**STUDY TEXT**
Development of a single-parameter spring-dashpot rolling friction model for coarse-grained DEM

This study proposes a novel single-parameter spring-dashpot rolling friction model based on the critical rolling angle to simplify calibration and enhance the computational efficiency of large-scale coarse-grained DEM simulations for non-spherical particles, as validated by its ability to accurately reproduce macroscopic behaviors in industrial incinerator systems.

The Gist

Imagine you are trying to simulate a massive pile of sand, gravel, or trash in a computer. In the real world, these particles aren't perfect spheres; they are jagged, flat, and irregular. They get stuck, interlock, and resist rolling over each other like a pile of rocks.

However, computers are terrible at calculating the complex math of jagged rocks bumping into each other. It's like trying to solve a Rubik's cube while juggling chainsaws. To make the simulation run fast enough to be useful, scientists usually pretend all the particles are perfect, smooth marbles.

The Problem:
If you use smooth marbles, they roll too easily. A pile of marbles will slide down a hill much faster than a pile of real rocks. To fix this, scientists add a "fake" force called rolling friction. Think of this as a digital brake pad that stops the marbles from rolling too freely, mimicking the resistance of real, jagged rocks.

The Old Way (The "Brake Pedal" Problem):
The old method for applying this brake was like a car with a sticky brake pedal. Once you pressed it, it applied a constant, unchanging force.

• The Issue: If the car (particle) was trying to stop, the brake would sometimes push back too hard or not hard enough, causing the car to vibrate or "jitter" endlessly. It was also very hard to tune; you had to adjust four or five different knobs (parameters) to get the simulation to look right, and changing one knob messed up the others.

The New Solution (The "Smart Shock Absorber"):
This paper introduces a new, smarter way to model that friction. The researchers built a "spring-and-dashpot" model.

• The Analogy: Imagine the particle isn't just hitting a wall; it's sitting on a shock absorber (like on a car).
  • The Spring part pushes back when the particle tries to roll.
  • The Dashpot (damping) part acts like oil in the shock absorber, smoothing out the movement so it doesn't bounce or jitter.
• The Magic: The best part is that this new model only needs one single setting to work: the "Critical Rolling Angle."
  • Think of this as the "tipping point." It's the exact angle of a hill where a rock just barely starts to roll. If you know that angle from a simple real-world experiment, the computer knows exactly how to behave. No more guessing with five different knobs.

Why This Matters (The "Big Picture"):
The researchers didn't just stop at the math. They tested this new model in two ways:

1. The Stability Test: They simulated a pile of particles collapsing. The old model made the particles jitter and vibrate like a nervous dog. The new model made them settle down smoothly, just like real rocks.
2. The Industrial Test: They simulated an incinerator (a trash-burning furnace) with a control plate inside.
   • They compared a simulation with millions of tiny particles (the "Original") against a simulation with fewer, larger "super-particles" (the "Coarse-Grained" model).

**DIRECTIONS FOR THIS TASK**
Using the study text on the rolling friction model for DEM, answer the following.
(a) What is the one setting that the new model needs in order to work?
(b) Which part of the new model pushes back when the particle tries to roll?
(c) What industrial system did the researchers simulate with a control plate inside?

**RAW DATA**
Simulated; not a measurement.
{"formula": "Y2Au4ZnGa3", "space_group": "P-4m2", "property": "relaxed structure and formation energy", "method": {"name": "r²SCAN", "program": "our DFT code", "known_error": "On alloys and other crystals with few anions or none in our tests, it missed measured formation enthalpies by 0.05 eV per atom and volumes by 1.5% on average. Its competing phases and elements may have used any of our builds. Put on one zero, their energies agreed within 0.13 meV per atom in nine of ten, but about one magnetic run in fifty ended in another state."}, "notes": ["A learned potential took the relaxation's first steps, and DFT finished it. No distortion of lower symmetry was looked for, except any that an order of spins or orbitals brings, so the crystal may be unstable against one.", "The values with spin–orbit coupling rest on a further run, with no atom moved. All the others leave it out. In our tests on six compounds, our DFT code and VASP differed by 0.01 eV per atom on average in the coupling's effect on the formation energy.", "The hull is built from a list of measured and predicted phases of these elements, in the same method. Most of those were relaxed by a learned potential and then loosely by DFT, which in a few left the potential's cell as it was.", "In our tests the cohesive energies of 22 transition metals missed by 0.4 eV per atom on average, and a compound carries its elements' errors in proportion.", "The states at the Fermi level are averaged over about 0.1 eV.", "A label such as Au1 counts that element's sites, in the structure's order.", "The formation energy is relative to hcp Y (ferromagnetic in r²SCAN, unlike the real metal; the moments lower that metal by about 40 meV per Y atom), fcc Au, hcp Zn and α-Ga.", "Our list of phases has no other structure of this formula, so none was compared."], "values": {"formation_energy_eV_per_atom": -0.647, "energy_above_hull_meV_per_atom": 15, "cohesive_energy_eV_per_atom": 3.84, "band_gap_eV": 0.0, "states_at_fermi_level_per_eV_per_atom": 0.45, "unenhanced_sommerfeld_coefficient_mJ_per_K2_per_mol_of_atoms": 1.06, "density_g_per_cm3": 10.56, "volume_Å3_per_atom": 19.51, "magnetic_order": "none", "formation_energy_with_spin_orbit_eV_per_atom": -0.673, "band_gap_with_spin_orbit_eV": 0.0, "states_at_fermi_level_with_spin_orbit_per_eV_per_atom": 0.43, "dimensions_of_bonding": 3, "is_polar": false, "nearest_neighbours_Å": {"Au–Ga": 2.45, "Au–Zn": 2.57, "Y–Au": 3.27}, "neighbours": {"Y": "8 Au (4 at 3.27 and 4 at 3.42 Å), 6 Ga (4 at 3.28 and 2 at 3.39 Å) and 2 Zn at 3.39 Å", "Au1 and Au2": "4 Ga at 2.58 Å, 4 Au at 3.04 Å and 4 Y at 3.42 Å [distorted cuboctahedron]", "Au3": "3 Ga (1 at 2.45 and 2 at 2.57 Å), 2 Zn at 2.57 Å and 4 Y at 3.27 Å", "Zn": "4 Au at 2.57 Å, 4 Ga at 3.04 Å and 4 Y at 3.39 Å [distorted cuboctahedron]", "Ga1": "4 Au at 2.57 Å, 4 Zn at 3.04 Å and 4 Y at 3.39 Å [distorted cuboctahedron]", "Ga2": "5 Au (1 at 2.45 and 4 at 2.58 Å) and 4 Y at 3.28 Å"}, "lowest_mixture_of_other_formulas": [{"formula": "YAu2Ga2", "space_group": "P4/nmm", "share_of_atoms": 0.583, "formation_energy_eV_per_atom": -0.667, "structure_is_from": "OQMD"}, {"formula": "YAu6Zn6", "space_group": "P6/mmm", "share_of_atoms": 0.217, "formation_energy_eV_per_atom": -0.409, "structure_is_from": "Alexandria"}, {"formula": "YAuGa", "space_group": "Imm2", "share_of_atoms": 0.2, "formation_energy_eV_per_atom": -0.921, "structure_is_by_analogy": true}], "energy_above_that_mixture_meV_per_atom": 15}, "structure": {"cell": {"a": 4.299, "c": 10.556}, "sites": [["Y", "2g", 0, 0.5, 0.2518], ["Au", "1a", 0, 0, 0], ["Au", "1b", 0.5, 0.5, 0], ["Au", "2g", 0, 0.5, 0.6336], ["Zn", "1c", 0.5, 0.5, 0.5], ["Ga", "1d", 0, 0, 0.5], ["Ga", "2g", 0, 0.5, 0.8653]], "relaxed_in": "r²SCAN", "before_relaxation": {"source": "a calculated one from the Alexandria database", "space_group": "P-4m2", "cell": {"a": 4.337, "c": 10.681}, "sites": [["Y", "2g", 0, 0.5, 0.2509], ["Au", "1a", 0, 0, 0], ["Au", "1b", 0.5, 0.5, 0], ["Au", "2g", 0, 0.5, 0.6349], ["Zn", "1c", 0.5, 0.5, 0.5], ["Ga", "1d", 0, 0, 0.5], ["Ga", "2g", 0, 0.5, 0.8658]]}}, "notes_on_the_results": {"notes": ["No lower state came from starting with parallel or opposed spins."]}, "run_times": {"relaxation_and_ground_state": ["The learned potential PET-MAD, first guess at the structure, which DFT may not use (10 atoms): 16 s on 4 vCPUs (AMD EPYC).", "Our DFT code, r²SCAN single point, 8 runs (10 atoms): from 12 s (192 k-points, light settings) to 33 s (192 k-points, spin-polarised, light settings) on 4 vCPUs (AMD EPYC), summing to 2.8 min.", "Our DFT code, r²SCAN single point, 4 runs (20 atoms, spin-polarised, light settings): from 20 s (98 k-points) to 31 s (96 k-points) on 16 vCPUs (AMD EPYC), summing to 1.7 min.", "Our DFT code, r²SCAN relaxation (10 atoms, 196 k-points, 5 steps): 26 s on 4 vCPUs (AMD EPYC).", "Our DFT code, r²SCAN single point with band energies (10 atoms, 256 k-points, bands at 115 k-points): 17 s on 16 vCPUs (AMD EPYC).", "Our DFT code, r²SCAN single point with density of states (10 atoms, 147 k-points, 1,176-point k-mesh for the density of states): 14 s on 16 vCPUs (AMD EPYC).", "Our DFT code, r²SCAN+SOC single point with density of states (10 atoms, 147 k-points, 1,176-point k-mesh for the density of states): 41 s on 16 vCPUs (AMD EPYC).", "Together these used 60 vCPU-minutes."]}}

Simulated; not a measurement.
{"material": "amorphous Hf₄₀Zr₃₅Al₂₅ oxide", "nominal_atomic_percent": {"Al": 8.7, "Hf": 13.91, "O": 65.22, "Zr": 12.17}, "how_its_cells_were_made": "The learned potential PET-MAD-S 1.6 cooled 6 melts of about 100 atoms (starting temperature 3900 to 4500 K) at 86 to 99 K/ps, with its pressure corrected to DFT's, to 45% of their starting temperature, and then to 300 K in a few ps. VASP, in r²SCAN+rVV10 without spin, then relaxed each glass's atoms and volume at 0 K. Springs kept the hot anions from pairing. So fast a quench leaves more disorder than a real glass has, and the composition may really crystallise or unmix.", "cell": "Number 1 of 6. One cell's values scatter about the glass's.", "atoms_in_the_cell": {"Al": 8, "Hf": 14, "O": 64, "Zr": 12}, "structure": {"method": "A learned potential's quench, last relaxed in r²SCAN+rVV10 by our DFT code.", "cubic_cell_side_angstrom": 10.63, "positions_angstrom": {"Al": [[7.6, 6.23, 7.41], [4.57, 10.24, 1.8], [9.68, 7.52, 9.42], [7.33, 6.57, 10.44], [2.92, 0.69, 0.28], [0.49, 5.44, 0.23], [7.08, 6.21, 3.18], [9.74, 7.14, 1.81]], "Hf": [[2.03, 8.78, 5.77], [0.03, 2.35, 0.74], [10.12, 0.29, 8.19], [5.25, 8.21, 7.59], [6.66, 9.54, 10.4], [9.3, 4.13, 3.18], [1.88, 3.95, 8.54], [5.27, 4.42, 8.4], [3.71, 3.69, 0.43], [4.09, 5.55, 5.73], [4.52, 6.94, 0.71], [7.24, 3.19, 5.48], [0.03, 3.02, 5.91], [6.63, 0.93, 7.85]], "O": [[10.12, 1.14, 9.97], [5.37, 8.83, 1.19], [9.32, 6.43, 8.02], [5.76, 7.54, 9.68], [5.06, 10.15, 3.45], [7.22, 0.88, 9.79], [4.7, 1.24, 7.08], [10.62, 3.96, 9.69], [0.8, 6.57, 1.74], [3.34, 4.95, 7.51], [2.15, 2.25, 0.55], [8.09, 8.22, 10.02], [0.04, 4.19, 1.65], [6.96, 1.24, 5.9], [6.22, 2.21, 3.83], [3.97, 7.62, 5.72], [1.15, 1.94, 4.84], [7.37, 0.03, 1.49], [7.27, 4.44, 3.65], [9.05, 2.75, 4.68], [8.78, 10.43, 4.36], [5.26, 3.86, 5.6], [5.74, 9.88, 8.6], [5.79, 9.46, 5.8], [3.83, 3.02, 9.11], [4.84, 5.16, 10.17], [8.19, 4.79, 6.52], [8.83, 2.26, 1.97], [3.7, 5.12, 1.9], [0.39, 0.99, 2.23], [3.63, 7.61, 2.72], [5.38, 6.04, 4.03], [3.1, 7.78, 10.33], [3.04, 4.67, 4.3], [9.44, 7.8, 5.57], [5.63, 6.05, 7.18], [10.41, 9.13, 9.12], [2.33, 10.6, 9.45], [8.38, 10.35, 7.42], [9.22, 6.29, 0.26], [2.16, 4.81, 10.4], [10.58, 4.74, 4.64], [3.15, 10.61, 5.45], [7.22, 7.9, 7.16], [1.57, 6.93, 4.82], [1.26, 7.51, 7.21], [9.58, 8.83, 1.85], [4.75, 0.76, 0.46], [6.57, 6.39, 1.42], [8.05, 3.31, 10.36], [3.73, 1.99, 3.69], [0.69, 6.84, 9.72], [1.03, 10.22, 7.03], [9.41, 2.32, 7.45], [3.32, 9.07, 7.64], [8.89, 6.14, 2.94], [1.19, 9.55, 4.16], [2.82, 10.44, 1.8], [6.72, 3.03, 7.9], [5.44, 3.19, 1.45], [7.1, 7.89, 3.99], [7.23, 5.42, 9.02], [0.57, 4.59, 7.15], [1.51, 2.17, 7.66]], "Zr": [[8.0, 9.14, 5.62], [10.58, 6.33, 6.14], [5.15, 8.2, 4.11], [2.85, 0.61, 7.53], [1.78, 8.45, 9.03], [1.97, 0.63, 3.6], [2.24, 6.19, 3.07], [9.2, 10.6, 2.51], [4.88, 3.71, 3.42], [8.8, 3.93, 8.66], [7.05, 2.01, 0.88], [5.08, 0.87, 4.98]]}}, "density": {"method": "The volume that VASP's r²SCAN+rVV10 gave after the learned potential's quench.", "known_error": "It was 4% from the measured density (root mean square) in 45 oxide glasses and dense films.", "g_per_cm3": 6.68}, "thermal_conductivity": {"method": "Calculated by the harmonic theory of Allen and Feldman, in r²SCAN+rVV10 without spin, by our plane-wave PAW DFT code. That relaxed the cell's atoms again at its volume, to 0.003 eV/Å, and found its force constants by perturbation theory, at 500 eV and Γ. They were interpolated to 4×4×4 wavevectors, with the long-ranged forces of the Born charges. A mode's diffusivity sums its couplings to the others by the heat flux, and we gave that sum's delta function a Gaussian's standard deviation of 1.2 meV, which is four spacings of the lower half of the modes. The modes have Bose–Einstein statistics, and the structure is frozen at every temperature. Anharmonicity, the long free paths of sound waves, any electrons' heat and a film's interfaces are left out.", "known_error": "It usually reads low, and it failed its check on films. For about 55 bulk oxide glasses at room temperature, it gave a median 0.8 of the measured value, and 0.65 to 1.1 for eight in ten. About a quarter of those were measured as diffusivities, which we multiplied by our own heat capacities. For 19 oxide and nitride films the median was 0.8 too, but that range was 0.5 to 1.6, and it predicted the changes between one laboratory's films no better than assuming none. In–Zn and In–Ga–Zn oxides read 0.45 to 0.75, and no oxide of Hf or Zr could be checked. Other temperatures are nearly unchecked, and the cold values can be much lower still, as Si₃N₄'s was at 100 K.", "at_300_k_w_per_m_k": 0.893, "along_x_y_and_z_at_300_k_w_per_m_k": [0.93, 0.853, 0.895], "by_temperature_w_per_m_k": {"100 K": 0.419, "150 K": 0.593, "200 K": 0.725, "250 K": 0.822, "300 K": 0.893, "400 K": 0.983, "500 K": 1.03, "600 K": 1.06}}, "dielectric_response": {"method": "Perturbation theory in r²SCAN+rVV10 by our DFT code, on a shifted 2×2×2 mesh, with the ions' part from the harmonic modes at Γ. One soft mode can dominate that part in a cell.", "known_error": "These weren't themselves checked against measurements. In 356 oxide cells both constants were a median 2% above those of a method in VASP, whose static constant erred by about 25% against measured oxides. That one was 1.6 to 1.8 times too high for five of nine films with much La or Zr, and only 0.4 to 0.6 of the four highest measured constants, those of Nb₂O₅, SrTa₂O₆, LaLuO₃ and a bismuth borate.", "electronic_dielectric_constant": 4.13, "static_dielectric_constant": 17.6, "mean_born_charges_e": {"Al": 3.02, "Hf": 4.87, "O": -2.39, "Zr": 5.04}}, "run_times": ["r²SCAN+rVV10 relaxation, perturbation theory with a field and Allen–Feldman sums in our DFT code (98 atoms): 640 s on 16 vCPUs (AMD EPYC)."]}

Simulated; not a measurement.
{"formula": "Sc3PdO", "space_group": "I4/mcm", "property": "optical response and colour of a metal", "method": {"name": "r²SCAN", "program": "dft", "known_error": "In our tests on 21 metals, its reflectance near 633 nm missed the measured one by 4 percentage points in the median, but by 19 to 28 in copper, TiN and AuAl₂, and in an earlier test by 38 in VN."}, "notes": ["The spectrum is that of independent particles, without local fields or spin–orbit coupling. The free electrons' damping isn't calculated, but taken as 0.1 eV. The transitions between bands are smeared by 0.1 eV, and their lifetimes, which would smooth peaks and dips, are left out.", "A reflectance is a flat surface's at normal incidence, and the colour is that of its mirror reflection in daylight. They and ε are means over polarisations. The film is free-standing and has that mean ε, and the sunlight is AM1.5G. The sphere is far smaller than the wavelength, and a value for a range is a mean over photon energy. The dip is the lowest clear local minimum from 390 to 750 nm, and its place is only rough.", "The lowest plasmon is taken as the first energy at which ε₁ rises through zero with an ε₂ under 2, or under 5 if that zero is sharp. The strongest peak of energy loss can lie far higher. Over 8 eV ε₁ often grazes zero, so the plasmon can be many eV wide, and another zero could have counted. Its energy hasn't been tested against measurement."], "structure": {"cell": {"a": 6.091, "c": 8.827}, "sites": [["Sc", "4a", 0, 0, 0.25], ["Sc", "8h", 0.1902, 0.6902, 0], ["Pd", "4b", 0, 0.5, 0.25], ["O", "4c", 0, 0, 0]], "relaxed_in": "r²SCAN", "starting_structure": "a calculated one, made by putting other elements into a structure from the Materials Project or the Crystallography Open Database and relaxing it with the learned potential PET-OMat"}, "values": {"unscreened_plasma_energy_of_free_electrons_eV": 2.98, "polarisation_of_plasmon_and_onset": "none, as they are those of the mean ε", "lowest_plasmon_eV": 12.94, "interband_onset_eV": null, "reflectance_percent": {"450 nm": 42, "550 nm": 40, "633 nm": 43, "650 nm": 44}, "permittivity_at_633_nm": {"ε1": 2.6, "ε2": 13}, "dip_in_reflectance": {"wavelength_nm": 400, "reflectance_percent": 37}, "interband_ε2": {"0.5 eV": 38, "0.75 eV": 17, "1 eV": 19, "1.25 eV": 17, "1.5 eV": 13, "2 eV": 12, "3 eV": 9.7, "5 eV": 8.0}, "colour_CIELAB": {"L*": 69, "a*": 4, "b*": 0, "C*": 4}, "sunlight_absorbed_by_an_opaque_piece_percent": 54, "daylight_through_a_10_nm_film_percent": 38, "width_of_hyperbolic_range_eV": 0.0, "absorption_of_a_small_sphere_in_water_um2_per_um3": {"400 to 700 nm": 18, "700 to 1350 nm": 7.7}, "mean_interband_ε2_from_800_to_2500_nm": 18}, "ground_state": {"method": "r²SCAN", "program": "dft", "energy_above_hull_meV_per_atom": 0, "magnetic_order": "none"}, "notes_on_the_results": {"notes": ["The mean ε₁ first rises through zero at 0.83 eV, but with an ε₂ of 19 that is too damped to count as a plasmon. The lowest zero that is sharp, or has little loss, is the plasmon at 12.94 eV.", "The mean ε₂ of the transitions between bands is already over 1 at 0.3 eV, the lowest energy that is looked at, so no onset is given. A clear window, in which it stays under 1 just above the plasmon, is looked for only where the plasmon lies under 5 eV.", "At 633 nm, by axis, ε is 4.3 + 13i across c and −0.83 + 11i along c. Depending on the polarisation, it reflects 42% across c and 46% along c, a contrast of 4 points.", "The absorption of a small sphere of it in water has no strong, clear peak between 0.5 and 5 eV, but rises to 56 μm² per μm³ by 5 eV. The sphere's plasmon needs ε₁ near −3.5 and a small ε₂.", "From 0.77 eV to 2.21 eV, ε₁ is negative for one polarisation and positive for another, and that is the widest of several such stretches. But to count as hyperbolic it has to be larger in size than ε₂ in both, and no such range is 0.05 eV wide. Within that stretch it comes nearest at 1.32 eV, where ε is 4.6 + 15i across c and −4.2 + 18i along c."]}, "run_times": {"this_property": ["r²SCAN single point with independent-particle optics (10 atoms, 7×7×7 k-mesh, 148 bands, k·p interpolation between the k-points): 80 s on 4 vCPUs (Intel Xeon)."]}}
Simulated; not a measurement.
{"formula": "NiMn2Ti3(PO4)6", "space_group": "R3", "property": "surface energy and band edges", "of": {"face": "(2 0 -2 5)", "terminations": ["Ni, with O (out of TiPO2) at 0.15 Å, O (out of 3 O) at 0.61 Å, O at 0.69 Å, O at 1.12 Å, PO (out of PO2) at 1.25 Å, TiPO (out of Ti2PO2) at 1.48 Å, O (out of PO2) at 1.73 Å, 2 O (out of 3 O) at 1.99 Å, MnO3 at 2.29 Å, PO2 at 2.65 Å, Ni at 2.78 Å, TiPO (out of TiPO2) at 2.91 Å and P at 3.10 Å beneath it as cut", "O (out of TiPO2), with O (out of 3 O) at 0.86 Å, PO (out of PO2) at 1.16 Å, TiO (out of Ti2PO2) at 1.35 Å, O (out of PO2) at 1.61 Å, MnO2 at 1.97 Å, 2 O (out of 3 O) at 2.32 Å, PO at 2.51 Å, TiPO (out of TiPO2) at 2.76 Å and PO2 at 3.00 Å beneath it as cut"]}, "method": {"name": "r²SCAN+U (U = 2.4 eV on Ni, 1.7 eV on Mn and 1.4 eV on Ti) on a slab", "program": "dft"}, "notes": ["The cut isn't flat, but goes round some atoms.", "The slab's two sides differ, so its energy and stress are their means, and any pair of numbers is in the order of the terminations.", "With a U, the d or f electrons at a face may have several states, and no other was sought.", "The slab is bare and stoichiometric. A learned potential (PET-OMat) chose its cut.", "The remaining notes are on the crystal's structure and ground state.", "In our tests on oxides, the gap in r²SCAN with a U missed measured ones by 0.5 eV on average, and was about as often too wide as too narrow.", "r²SCAN+U can choose the wrong magnetic order, or give one to a crystal that really has none."], "caution": "Some of these results are doubtful; see the notes after them.", "structure": {"cell": {"a": 8.566, "c": 20.934}, "sites": [["Ni", "3a", 0, 0, 0.0019], ["Mn", "3a", 0, 0, 0.1403], ["Mn", "3a", 0, 0, 0.6426], ["Ti", "3a", 0, 0, 0.2872], ["Ti", "3a", 0, 0, 0.4977], ["Ti", "3a", 0, 0, 0.7906], ["P", "9b", 0.0003, 0.2932, 0.8961], ["P", "9b", 0.0028, 0.7085, 0.3935], ["O", "9b", -0.0006, 0.1879, 0.8355], ["O", "9b", 0.0035, 0.8117, 0.3331], ["O", "9b", 0.0224, 0.8256, 0.4518], ["O", "9b", 0.0048, 0.1771, 0.5616], ["O", "9b", 0.0292, 0.8339, 0.069], ["O", "9b", 0.1362, 0.4587, 0.6231], ["O", "9b", 0.1736, 0.4804, 0.8888], ["O", "9b", 0.1709, 0.6868, 0.3884]], "relaxed_in": "r²SCAN+U (U = 2.4 eV on Ni, 1.7 eV on Mn and 1.4 eV on Ti)", "starting_structure": "a calculated one from the Materials Project", "slab": {"atoms": 216, "thickness_A": 16.7, "surface_cell": {"a": 8.57, "b": 19.13, "gamma": 102.9}}}, "values": {"mean_surface_energy_J_per_m2": null, "ionisation_energy_eV": null, "electron_affinity_eV": null}, "ground_state": {"method": "r²SCAN+U", "program": "dft", "energy_above_hull_meV_per_atom": 12, "magnetic_order": "ferromagnetic", "kind_of_order_is_decided_in_this_method": false}, "notes_on_the_results": {"notes": ["As cut, the slab has an electric field inside, from a polar cut or from charge that passes between its sides, and it wasn't relaxed. Another termination of this face needn't have one. Such a field tilts a slab's levels, and makes its energy depend on its thickness. So its figures are unreliable, and none is given as a value.", "The cut breaks 5.6 Ti–O (1.87 to 2.07 Å), 4.4 Mn–O (2.16 to 2.27 Å) and 3.1 Ni–O (1.98 to 2.10 Å) bonds per nm², for the two new faces together.", "The remaining notes are on the crystal's structure and ground state.", "The magnetic order is undecided, since the lowest states are too close to rank with confidence."], "on_the_method": {"known_error": "None applies, since it gives no value."}}, "run_times": {"this_property": ["The learned potential PET-OMat, first guess at the structure, which DFT may not use (36 atoms): 15 s on 4 vCPUs (AMD EPYC).", "The learned potential PET-OMat, screening and relaxations of candidate slabs, 11 runs: from 7 s (at most 96 atoms) to 24 min (at most 200 atoms, 12 faces) on 16 vCPUs (AMD EPYC), summing to 56 min.", "r²SCAN+U single point, 23 runs (spin-polarised): from 25 s (36 atoms, 36 k-points) to 32 min (216 atoms, 6 k-points, cell with vacuum) on 16 vCPUs, summing to 2.6 h.", "r²SCAN+U single point, 7 runs (spin-polarised, cell with vacuum): from 24 min to 64 min (both of those: 180 atoms, 28 k-points) on 32 vCPUs (Intel Xeon), summing to 5.4 h.", "r²SCAN+U relaxation in a fixed cell, 2 runs (spin-polarised, cell with vacuum): 2.5 min (108 atoms, 4 k-points, 7 steps) and 24 min (180 atoms, 6 k-points, 9 steps) on 16 vCPUs (AMD EPYC).", "r²SCAN+U relaxation in a fixed cell (180 atoms, 15 k-points, spin-polarised, cell with vacuum, 3 steps): 19 min on 32 vCPUs (Intel Xeon).", "r²SCAN+U single point with band energies (180 atoms, 28 k-points, bands at 17 k-points, spin-polarised, cell with vacuum): 48 min on 32 vCPUs (Intel Xeon).", "r²SCAN+U single point with band energies (36 atoms, 16 k-points, bands at 1 k-point, spin-polarised): 28 s on 4 vCPUs (AMD EPYC).", "HSE06 single point with band energies (36 atoms, 16 k-points, bands at 2 k-points, spin-polarised): 1.9 min on 16 vCPUs (AMD EPYC).", "HSE06 single point (108 atoms, 6 k-points, spin-polarised, cell with vacuum): 49 min on 16 vCPUs (Intel Xeon).", "Together these used 285 vCPU-hours.", "These runs were for 7 cuts of its faces together."]}}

**TASK OUTPUT**
(a) The critical rolling angle.
(b) The spring part.
(c) An incinerator (a trash-burning furnace).